__Work task__.
Use the article on homelessness in Bethlehem to answer these questions.
1. How many residents does the article say the city has?
2. How much did Bethlehem City Council approve in the 2023 budget for homelessness services?
3. On which committee does Kiera Wilhelm serve as a member?

-- Source extract follows --

Mayor William J. Reynolds ’03 and Bethlehem councilwoman Kiera Wilhelm ’93 are pleased with the progress being made to address homelessness in Bethlehem and the greater Lehigh Valley.

By Meghan Decker Szvetecz ’08

Like cities across the country, Bethlehem is facing a growing homeless population and serious lack of affordable housing. Mayor William J. Reynolds ’03 is on a mission to make long-lasting solutions a priority for his city’s 76,000 residents and their neighbors across the Lehigh Valley.

“We have a housing crisis in the Lehigh Valley and the city of Bethlehem,” says Reynolds. “We’ve been falling short in meeting the needs of the unsheltered population for years, he adds, and as homelessness has increased substantially in recent years so too have housing prices and rent, while housing inventory can’t keep up with the demand.”

Bethlehem City Council approved $2 million in the 2023 budget for homelessness services, and the Council is also being asked to support $1.4 million in HOME-ARP funding administered via U.S. Housing and Urban Development. The city hired a consultant to develop a plan and conduct a study for the potential to build the Lehigh Valley’s first year-round permanent homeless shelter in Bethlehem. Interviews with more than 100 people at area homeless-service providers were conducted last summer, and while the study is still ongoing, the results so far have shone a light on the severity of the problem.

Bethlehem Councilwoman Kiera Wilhelm ’93 says that the study presented the data in a way that “brought the issue to a human level–beyond charts and graphs.”

“It was alarming to see, on a map, the percentage of the city that is unaffordable to residents living at 80%, 100%, 120%, even 150% of Bethlehem’s city median income,” says Wilhelm, who is involved with the project as a Community Development Committee member. “The breakdown of affordability by occupation showed starkly that folks in professions from mail carriers to cashiers, bus drivers, librarians, cooks, and more struggle to afford housing here. If this issue isn’t impacting you, it is impacting someone you know.”

-- Source extract concluded --
-- Source data follows --

Computed values

When Ag1 Fe4 Hf1 (F-43m) is calculated with r2SCAN, the formation energy is 0.0 eV per atom.
When Pd1 Y3 Zn3 (Imm2) is calculated with r2SCAN, the formation energy is -0.5 eV per atom.
When Ba5 In4 Po4 S7 (Imm2) is calculated with r²SCAN+rVV10, the formation energy is -1.5 eV per atom.
When Ce4 Ge6 Mg5 (Cmc21) is calculated with r2SCAN, the formation energy is -0.7 eV per atom.
We ran r²SCAN+rVV10 on Na3 Pb2 Se6 Ta1 (C2/m) and found that its formation energy is -1.0 eV per atom.
When Ce1 Rb3 S8 Sm3 (R-3m) is calculated with r²SCAN+rVV10, the formation energy is -2.1 eV per atom.
When O4 Pu1 Yb1 (R-3m) is calculated with r2SCAN, the formation energy is -3.3 eV per atom.
When Mo2OCl8 (C2/m) is calculated with r²SCAN+U+rVV10, the formation energy is -1.0 eV per atom.
When C7H4O2ClF (P-1) is calculated with r²SCAN+rVV10, the formation energy is -0.5 eV per atom.
We ran r²SCAN+rVV10 on Br7 Cs1 K2 Sn2 (Imm2) and found that its formation energy is -1.4 eV per atom.
We ran r²SCAN+rVV10 on C12H14Br2CuN2 (P21/c) and found that its formation energy is -0.1 eV per atom.
We ran r2SCAN on Fe4 Hf2 Si4 Zr1 (Immm) and found that its formation energy is -0.6 eV per atom.
We ran r²SCAN+rVV10 on Ba2 S5 Sn1 (P21/c) and found that its formation energy is -1.5 eV per atom.
We ran r2SCAN on La2 Rh1 Si1 (P21/m) and found that its formation energy is -0.8 eV per atom.
When Hg1 I2 Pb1 (R3m) is calculated with r²SCAN+rVV10, the formation energy is -0.5 eV per atom.
When Ba1 Np1 S4 Tl1 (I4mm) is calculated with r²SCAN+rVV10, the formation energy is -1.5 eV per atom.
We ran r2SCAN on Ce2 O6 Pa1 (Immm) and found that its formation energy is -3.9 eV per atom.
We ran r2SCAN on K2 O8 Pd1 Se2 (P-1) and found that its formation energy is -1.1 eV per atom.
When Sn7 Y3 (Cmmm) is calculated with r2SCAN, the formation energy is -0.5 eV per atom.
When Ba1 C2 Ni1 O6 (R-3) is calculated with r²SCAN+U, the formation energy is -2.0 eV per atom.
We ran r2SCAN on Ca2ScGaO (P4/mmm) and found that its formation energy is -1.5 eV per atom.
We ran r²SCAN+rVV10 on N3 O9 Yb1 (P21/c) and found that its formation energy is -1.0 eV per atom.
We ran r2SCAN on Al2 Nb1 Ti1 (I-4m2) and found that its formation energy is -0.4 eV per atom.
Experimentally, Bi2(SO4)3 (phase not stated) has a formation enthalpy of -2544.3 kJ/mol (298 K). We ran r2SCAN on Bi2(SO4)3 (C2/c) and found that its formation energy is -1.4 eV per atom.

-- Source data concluded --

__Answer box__.
1. 76,000
2. $2 million
3. The Community Development Committee